▶ [DOCUMENT SECTION]
Major Hong Kong listed stocks have been buffeted in recent months over an onslaught of new regulations announced by the Chinese central government. The restrictions kicked off in July, when Chinese private tuition companies covering the national school curriculum were ordered to go non-profit, effectively bringing the $100 billion industry to its knees.
Within a week, the Hang Seng Index fell 9% to 25,086 on July 27, nearly 19.5% below the 52-week peak of 31,183 in February. The decline was largely attributed to the selloff among the technology, private education and healthcare stocks.
The index has since rallied over the last few days – recovering from July’s lows – but the market is bracing for further tightening. Here’s what is happening in the Hong Kong stock market and what investors like you need to look at next.
Tightened regulations on competition and “spiritual opium”
The restrictions on private education companies was just a start. Technology stocks were hit next with antitrust laws and fines. Tencent, in particular, was fined and forced to give up their exclusive streaming rights. To make matters worse, gaming companies were threatened with tighter regulation on online games – which had been dubbed “spiritual opium”.
Food delivery company, Meituan Dianping, was faced with regulations to ensure the welfare of delivery workers, while insurance companies – like Ping An Insurance – and infant milk producers were ordered to curb unfair marketing and pricing practices. Ride hailing app Didi Chuxing was ordered to improve its data protections and enhance user privacy.
To be sure, market watchers remain divided on the intention of the new regulations. Some believe the moves will help recalibrate the market to ensure fair business practices, more equitable distribution of wealth, improve the health of the general population, while fostering greater innovation and competition.
On the other hand, the Chinese central government appears to be sending the message that no Chinese company – no matter how big they become – are above the law. Indeed, the Chinese government has shown that it has the wherewithal to rein in their technology companies in a manner that evades other western governments.
What’s next for investors?
In light of the continuing restrictions, investors need to re-evaluate the Hong Kong stocks they are invested in, and the direction these entities will be taking in light of the new regulations.
If the Chinese state-run paper Economic Daily is to be believed, the new rules are in place to “maintain fair and reasonable market competition” and are not targeted at specific industries or companies.
The Economic Daily commentary also added that China remains committed to “develop the digital economy” and reassured investors that the “rapid growth of China’s digital economy will not change, and China will continue to lead the global digital economy.”
That may signal a potential growth for China’s Big Tech in the medium to long term horizon, though it does not negate the volatility to be expected in the near term.
Many of the industries that have been badly hit in this round of regulatory crackdowns are seeing a kneejerk reaction to the new rules, but still offer fundamentally sound business operations. These include the information technology, payment solutions, online delivery, e-commerce, and healthcare sectors. In fact, some investors have already started to see new investment opportunities among certain oversold stocks.

▶ [PROMPT] In the text on Hong Kong stocks and Chinese regulations, which ride hailing app was ordered to improve its data protections and enhance user privacy?

▶ [ENTRIES SHOWN]
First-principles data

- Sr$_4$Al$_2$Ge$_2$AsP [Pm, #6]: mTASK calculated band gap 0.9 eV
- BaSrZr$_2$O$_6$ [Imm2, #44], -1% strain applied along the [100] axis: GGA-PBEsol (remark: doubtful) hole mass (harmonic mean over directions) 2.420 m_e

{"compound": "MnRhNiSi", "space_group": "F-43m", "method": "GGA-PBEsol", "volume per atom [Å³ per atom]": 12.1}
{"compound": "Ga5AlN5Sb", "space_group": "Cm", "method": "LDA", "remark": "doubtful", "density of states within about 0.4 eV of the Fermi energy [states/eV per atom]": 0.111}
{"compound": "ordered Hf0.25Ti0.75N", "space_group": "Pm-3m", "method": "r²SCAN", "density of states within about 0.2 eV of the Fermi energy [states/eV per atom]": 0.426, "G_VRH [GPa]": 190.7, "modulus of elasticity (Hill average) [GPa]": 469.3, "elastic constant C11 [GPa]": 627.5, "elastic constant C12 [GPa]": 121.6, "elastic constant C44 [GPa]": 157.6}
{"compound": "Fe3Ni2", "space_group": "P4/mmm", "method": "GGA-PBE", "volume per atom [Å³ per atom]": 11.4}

▶ [YOUR SOLUTION] Didi Chuxing